Select the HTTP method: GET, POST, PUT, or PATCH. Use GET for data lookups, POST/PUT/PATCH for submitting or updating data.

URL

The full URL of the endpoint to call. You can include contact attribute variables in the URL:
https://api.yourcompany.com/orders/{{contact.order_number}}

Request Headers

Add request headers as key-value pairs. Click + Add Key to add a new header row. Common headers:
KeyExample value
AuthorizationBearer your_api_token
Content-Typeapplication/json
X-Api-Keyyour_api_key

Request Body

For POST/PUT/PATCH requests, enter the request body as JSON. Use {{}} to insert contact attributes collected earlier in the flow:
{
  "name": "{{contact.name}}",
  "phone": "{{contact.phone}}",
  "inquiry": "{{collected_inquiry}}",
  "source": "whatsapp_bot"
}

Save response

Optionally save the API response to a contact or conversation attribute. Click + Add Variable in the Saves response section and provide:
  • Object path — dot-notation path to the value in the response (e.g., data.status)
  • Variable — the attribute name to save the value into (e.g., order_status)
If the API returns:
{ "data": { "status": "shipped", "tracking": "1Z999..." } }
Then {{order_status}} will be set to "shipped" for use in later blocks.

Error handling

If the HTTP request fails (non-2xx status code or network error), the flow follows the error path (red dot) from the HTTP Request block.

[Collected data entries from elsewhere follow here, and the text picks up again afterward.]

ML estimates for possibly hypothetical materials:

an ML model of a learned potential predicts that Si₀.₉₄Sc₀.₀₆OxNy glass (N/(N+O) = 0.32) has a density ρ of 2.6 g cm⁻³.
ML-r2SCAN meta-GGA gives C₉H₈BrN₃O in No. 2 a hole effective mass of 7 m0.
ML-r2SCAN meta-GGA gives SbP₂ in No. 166 (remark: without LO-TO splitting) a highest optical phonon frequency at Γ of 404 cm⁻¹.
an ML model of the study of a defect (r2SCAN, against HSE06's band edges) gives tin incorporated on the gallium sublattice in ordered In₀.₂₅Ga₀.₇₅N in No. 8 (remark: further charges may be stable) a defect formation energy at mid-gap under the most favorable growth conditions of 0.1 eV.
ML-r2SCAN+rVV10 gives SrCuInSe₃ in No. 11 a shear modulus of 26 GPa.
ML-HSE06 hybrid DFT gives Ti₂GeTe₂ in No. 194 an estimated band gap Eg of 0.0 eV.
ML-r2SCAN on a learned potential's paths predicts that vacancy-mediated oxygen self-diffusion in Tl₃RhO₃ in No. 11 (path: the easiest) has a diffusion barrier of 0.8 eV.
ML-r2SCAN meta-GGA predicts that LaZnNi₄(11-24) in No. 191 has a surface energy of 1.7 J/m2.
ML-r2SCAN with HSE06's shift predicts that Lu₂O₃-doped GeO₂ glass (11.1 mol% Lu₂O₃) (remark: a learned potential made the glass; this method failed a lab check) has an estimated Tauc gap of 4.4 eV.
ML-r2SCAN with HSE06 band edges gives gallium incorporated on the germanium sublattice in ordered Ge₀.₅Si₀.₅ in No. 216 (at the chemical potential limit most favorable to the defect) (remark: further charges may be stable) a defect formation enthalpy with the Fermi energy at midgap of 0.1 eV.
ML-r2SCAN meta-GGA gives the amorphous SiO₂/HfO₂ interface modified by an oxide layer of 50 at.% Be and 50 at.% W on a cation basis (remark: a learned potential made the glass; this method failed a lab check; the HfO2 is largely crystalline) a ΔVth of 0.01 V.
ML-r2SCAN meta-GGA predicts that BaSc₂(SO₃)₄ in No. 2 has an E_f of -2.3 eV atom⁻¹.
ML-r2SCAN meta-GGA predicts that Sr₂VN₃ in No. 64 (remark: without LO-TO splitting) has a highest optical phonon frequency at Γ of 931 cm⁻¹.
ML-r2SCAN+rVV10 predicts that the (010) surface of SrCaGeS4 in P21/m has a surface energy of 0.5 J/m2.
ML-r2SCAN+rVV10 gives KZn₄InSiSe₈(1 0 -1) in No. 2 a valence band maximum below the vacuum level of 5.3 eV.
ML-HSE06 hybrid DFT gives interstitial Zr in ZrSiO4 in I41/amd (remark: further charges may be stable) a (+/0) charge transition level above the VBM of 5.3 eV.
ML-r2SCAN+U gives NiHfO₃(0 1 0) in No. 14 (from the bulk band edges) a valence band maximum below the vacuum level of 6.7 eV.
ML-HSE06 hybrid DFT predicts that Cd₂Bi₂O₅ in No. 14 has a high-frequency relative permittivity of 5.2.
ML-HSE06 + spin-orbit coupling predicts that AlₓGa₁₋ₓN (x = 0.125)/InₓAl₁₋ₓN (x = 0.125), coherently strained to (0001)-oriented ZnO (remark: this method failed a lab check) has a barrier height for holes going from Al₀.₁₂₅Ga₀.₈₇₅N to In₀.₁₂₅Al₀.₈₇₅N of 0.3 eV.
ML-r2SCAN meta-GGA gives MnRe₂O₆(1 3 3) in No. 162 a surface energy of 1.1 J/m2.
ML-HSE06 + spin-orbit coupling predicts that In₀.₁₈₇₅Al₀.₁₂₅Ga₀.₆₈₇₅As₀.₆₂₅P₀.₃₇₅/GaAs, coherently strained to (001)-oriented AlAs₀.₈₁₂₅P₀.₁₈₇₅ (remark: this method failed a lab check) has a barrier height for holes going from In₀.₁₈₇₅Al₀.₁₂₅Ga₀.₆₈₇₅As₀.₆₂₅P₀.₃₇₅ to GaAs of -0.2 eV.
ML-HSE06 hybrid DFT predicts that BeCN2 in Pna21 has an estimated band gap Eg of 6.5 eV.
ML-r2SCAN meta-GGA predicts that YScW₄(1 1 0) in No. 216 has a workfunction of 3.7 eV.
ML-r2SCAN meta-GGA gives Sr₂Cu₄ZnGe₃ in No. 115 an incompressibility of 78 GPa.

Connect a Message block to the error path to show the user a friendly fallback message:
Sorry, I couldn't retrieve your order details right now.
Please try again or contact us at support@yourcompany.com.
If no error path is connected, the flow stops silently on failure.

Example: Look up order status

Setup:
  1. Use a Collect Input block to ask “What’s your order number?” and save to order_number.
  2. Add an HTTP Request block:
    • Method: GET
    • URL: https://api.yourstore.com/orders/{{order_number}}
    • Header: Authorization: Bearer YOUR_TOKEN
    • Save response: object path status, variable order_status
  3. Add a Message block on the success path: “Your order {{order_number}} is currently: {{order_status}}.”
  4. Connect an error path with: “Sorry, I couldn’t find that order. Please check the number and try again.”

Tips

  • Test with a request bin — use a service like webhook.site to inspect what Swiftsell sends before connecting a real API.
  • Keep response paths simple — deeply nested paths (e.g., data.orders[0].items[0].status) may not be supported. Design your API to return flat, simple objects where possible.
  • Handle timeouts — if your API is slow, consider an async pattern (trigger an async job and poll for results in a later flow).
  • Always connect both paths — wire up both the success (green) and error (red) output paths so your flow handles every case gracefully.